Credit To Owner: Outsourcingopinions.com


Of course, displacing oneself is not an easy feat. We have invested so much in this country already, family, friends, profession, network, assests. You name it, we have it. But, really, is it hard to leave that all behind if your own family is intact?

I remember what the Priest told us on the day of our wedding. “…the son will leave his mother and father and take his wife to be his very own…”

As much as I do not want to admit it, my husband’s reason why he doesn’t want to leave his country for a life of our own is that he is afraid that if we fight, there is no where he could run to.

Insert a breaking glass sound effect…

Credit To Harvard Health
My heart is shattered into pieces. I could not fathom the pain his words caused me. I thought that entering into this marriage would mean that it would just be the two of us. To have and to hold, from this day forward, for better, for worse, for richer, for poorer, in sickness and in health, until death do us part.

How can you remain to be in a relationship with someone you can’t stand? How can you be in a relationship with someone who do not see you as a partner? Someone who would be with you through thick and thin?

I realized that he was not against emigrating to another country. He was against having just “us” around each other. And this is what depresses me.

A couple of years ago, he proposed to me by asking me if I would go with him wherever he goes. Without batting an eyelash, I said, “yes.” Now, I cannot imagine how this man who asked me to be his wife would rather stay here in this country, so that whenever he cannot stand me, he would be able to distance himself.

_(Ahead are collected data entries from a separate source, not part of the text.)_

Calculated properties

cubic MgO(100) with a tetragonal PbF4(001) overlayer by r²SCAN+rVV10 → interfacial work of separation 0.738 J/m², minimum distance across the interface d_min 1.99 Å, interface dipole 3.18 eV
trigonal Se(10-10) with a SiO2(101) [P4_12_12] overlayer by r²SCAN+rVV10 → interfacial work of separation 1.28 J/m², minimum distance across the interface d_min 1.90 Å, interface dipole 2.11 eV
BiSc3 (space group Pm-3m) by r²SCAN+rVV10 → E_f -0.4 eV atom⁻¹
cubic RbI(110)/cubic Sr3BiN(110) heterojunction, coincidence cell 2 by r²SCAN+rVV10 with HSE06 band edges → VBO (film relative to the substrate) -4.49 eV, CBO (film relative to the substrate) -0.608 eV
Ta6Ni7 (space group R-3m), (10-14) surface by r2SCAN → surface energy γ 2.8 J/m²
trigonal Se(10-10) with a trigonal PtSe2(0001) overlayer by r²SCAN+rVV10 (remark: this method failed a lab check: work of separation) → interfacial work of separation 0.299 J/m²
MnB (space group Cmcm) by r2SCAN → largest atomic magnetic moment 2.16 μB, spontaneous magnetization 1.46 T, magnitude of the spin polarisation P at the Fermi energy 8 %, energy change from FM to the most stable non-FM ordering 5 meV per magnetic atom [experiment: saturation moment per atom = 0.77 μB (10 K, vibrating-sample magnetometry)]
TiO2(100) [P4_2/mnm] with a tetragonal Mo2N(001) overlayer by r²SCAN+rVV10 (remark: this method failed a lab check: work of separation) → interfacial work of separation 1.82 J/m²
HfTiFe2Sb2 (space group P-4m2) by r2SCAN → E_f -0.3 eV atom⁻¹
rhombohedral BaGeF6(11-20) with a hexagonal Tm(10-11) overlayer by r²SCAN+rVV10 (remark: this method failed a lab check: work of separation) → interfacial work of separation 4.00 J/m²
interface between amorphous Sc0.8Al0.2O0.91N0.39 and 4H-SiC by r2SCAN (remark: a learned potential made the glass) → density of the dielectric 3.43 g/cm³, ε_inf (insulator) 4.55
Fe(110) bonded to brookite-type TiO2(110) by r²SCAN+rVV10 with HSE06 band edges → Schottky barrier Φn 0.405 eV
TiTa3V8B8C4 (space group Cmmm) by PBEsol → average volume per atom 10 Å3/atom
Pnma YAlO3(001) on R-3m KLaO2(10-14) by r²SCAN+rVV10 → interfacial work of separation 0.920 J/m², minimum distance across the interface d_min 2.19 Å, interface dipole 1.83 eV
trigonal MgCl2(0001)/hexagonal GaS(0001) heterojunction, coincidence cell 2 by r²SCAN+rVV10 with HSE06 band edges → VBO (film relative to the substrate) -2.88 eV, CBO (film relative to the substrate) 1.84 eV
Fm-3m CaF2(110) on P4/nmm SrTiN2(001), fit 2 by r²SCAN+rVV10 → interfacial work of separation 0.573 J/m², minimum distance across the interface d_min 2.46 Å, interface dipole 0.534 eV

Calculated properties

compound & symmetry & case & functional & remark & result & measured \\
\hline
tetragonal strontium monoxide & P4_2/mnm, tetragonal & same cell size and shape as BaO & G0W0+BSE & - & BSE refractive index at 589 nm 1.874 & unstrained SrO (Fm-3m): refractive index 1.87 (at 589.3 nm, 293 K) \\
orthorhombic ordered Ba0.5Sr0.5PtGaSn2 & Amm2, orthorhombic & - & r²SCAN & - & average volume per atom 25 A^3/atom & - \\
orthorhombic Ti3NbN4 & Pmm2, orthorhombic & - & PBEsol+DMFT & - & long-time d-shell moment in the paramagnet (maximum over sites) 0.241 μB; largest instantaneous d-shell moment m_inst 1.575 μB; QP mass enhancement 1.248 & - \\
In2Ga5N4As3 & Cm & - & r²SCAN & without LO-TO splitting & ω_max(Γ) 612 cm⁻¹ & - \\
Simulation summary

## antiperovskite NNi₃Zn, (100) slab
RPBE results
adsorption energy of H by RPBE: -0.27 eV
adsorption energy of OH by RPBE: -0.14 eV
adsorption energy of H less that of OH by RPBE: -0.13 eV

## PdPtF8 in C2, (010) surface
r2SCAN+rVV10 results
remark: may be polar
surface energy: 0.59 J/m2

## Cu₃Ga₄Se₈ in P1
r2SCAN+rVV10 results
density: 5.49 g/cm³
energy above competing phases: 15 meV/atom
cohesive energy: 3.63 eV/atom
states at Fermi level: 0.38 per eV per atom

## C₅TiW₄ in P6₃/mmc, (101̄1) slab
DFT-r2SCAN results
surface energy: 3.69 J/m2

## Ag₈B₇GdHg₁₅Se₃₂Zn in P2
r2SCAN+rVV10 results
energy of formation: -0.24 eV/atom

## Na₂B₇C₂N₄H₃ in Pm, Be incorporated on the B sublattice (Be_{B})
derived from HSE06, and from the study of a defect (r2SCAN, against HSE06's band edges) results
distance of the dopant's acceptor level from the nearer band edge: 0.72 eV

## Fe₁₁Ge₁₂Mn₉ in C2/m
DFT-r2SCAN results
computed band gap: 0.00 eV

## Cs₄HfO₄ in Ibam
r2SCAN+rVV10 results
density: 5.07 g/cm³
energy above competing phases: 85 meV/atom
cohesive energy: 4.56 eV/atom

First-principles data

LDA (VWN) predicts that cubic Te (tellurium) [Pm3̄m, #221] (input structure in space group C2/m) has a calculated band gap of 0.0 eV. In the lab, Te (P3121) shows a band gap of 0.33 eV. r2SCAN predicts that monoclinic Nb₂TiVSe₈ [C2/m, #12] (+0.75% isotropic strain within the (001) plane) has a density of states within about 0.4 eV of the Fermi level of 0.440 states/eV per atom, a spin polarisation near the Fermi level of 54.42 % and a largest spin moment on one atom of 1.847 μB. PBE gives TbCr6Ge6 [P6/mmm] a lattice constant a of 5.110 Å and a lattice constant c of 8.321 Å. PET-OMAD-S+D3(BJ) (machine-learned potential) gives trigonal WMo₂S₆ [P3m1, #156] (+1% strain applied along the [112̄0] axis) an energy relative to the unstrained cell of 1.085 meV/atom and a uniaxial stress, positive in tension of 2.187 GPa. PBEsol gives C15 ScAl₂ [Fd3̄m, #227] (+4.5% isotropic strain within the (001) plane) a lowest optical phonon at the zone centre (negative if imaginary) of 132.7 cm⁻¹. PET-OMat-S (machine-learned potential) gives orthorhombic InS (indium monosulfide) [Pnma, #62] a volume of 24 Å³ per atom. Experiment gives it a volume of 23.28 Å³/atom (diffraction). PBEsol predicts that In3Al2NSb4 [R3m] (on the lattice of In3Al2NAs4) (remark: doubtful) has a density of states within about 0.2 eV of the Fermi level of 0.127 states/eV per atom. PBE predicts that trigonal ordered W₀.₂₅Mo₀.₇₅N [P3̄m1, #164] (remark: doubtful: it includes the strain energy of another functional's geometry) has a formation energy of -0.4 eV per atom.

Call it old school if you want, but doesn’t that defeat what marriage entirely stand for?

I was actually expecting that instead of him looking into negative reasons, I hope he would look at it the way I see it. That no matter what happens, it would be okay, because we are together. That we would and could resolve whatever differences we have for the sake of the entire family.
And oh, was I so wrong.

Image Credit To Owner.
Here I am, married – stuck with someone who can’t stand being with me. How do you answer to that? How do you really go on living knowing that your husband would rather be with someone else, do something else, than be with you, do things with you?

How do you patch the broken pieces of this dreadful truth?

I can barely see the road as tears just went streaming down my face. I was asking God to enlighten me. How do I move on? How do I rid myself of such a heavy heart? My life as a married woman is over. I really wanted to establish “us” somewhere far from here. Because I can’t make him choose us, I can’t make him choose me.

If we stay, every day he would grow further and further away from me. Our children would grow up seeing that their parents have a growing hatred towards each other. My son would grow up knowing that it’s okay to hurt his wife as long as he is able to put food on the table. My daughter would grow up accepting that wives have no voice in a marriage.  I would live my nightmares every day until the day I die.



Image Credit  to Health Central
If we leave, he would blame me for it and he would live his nightmares until the day he dies.

So, the question still remains, how do you stay? Why will you stay?

If the Church would be able to understand that God can only do so much, that men still have the ability to decide and the capability to choose, then nullifying a marriage contract should not be tedious, difficult and expensive.

Women would still continue bearing the cross of staying in a dying relationship. I personally do not intend to keep him in my life, especially now that I know that his problem is me.

I envy the birds. They are free. They can fly away whenever they want. I envy other creatures who are given the ability to choose what is best for them. Right now, I don’t know if I can ever mend this broken heart. I don’t know if I can stay in this very abusive environment. My mind, my soul and my body could only take so much beating. Sometimes, I envy the dead, for they don’t have to worry about their heart breaking over and over again.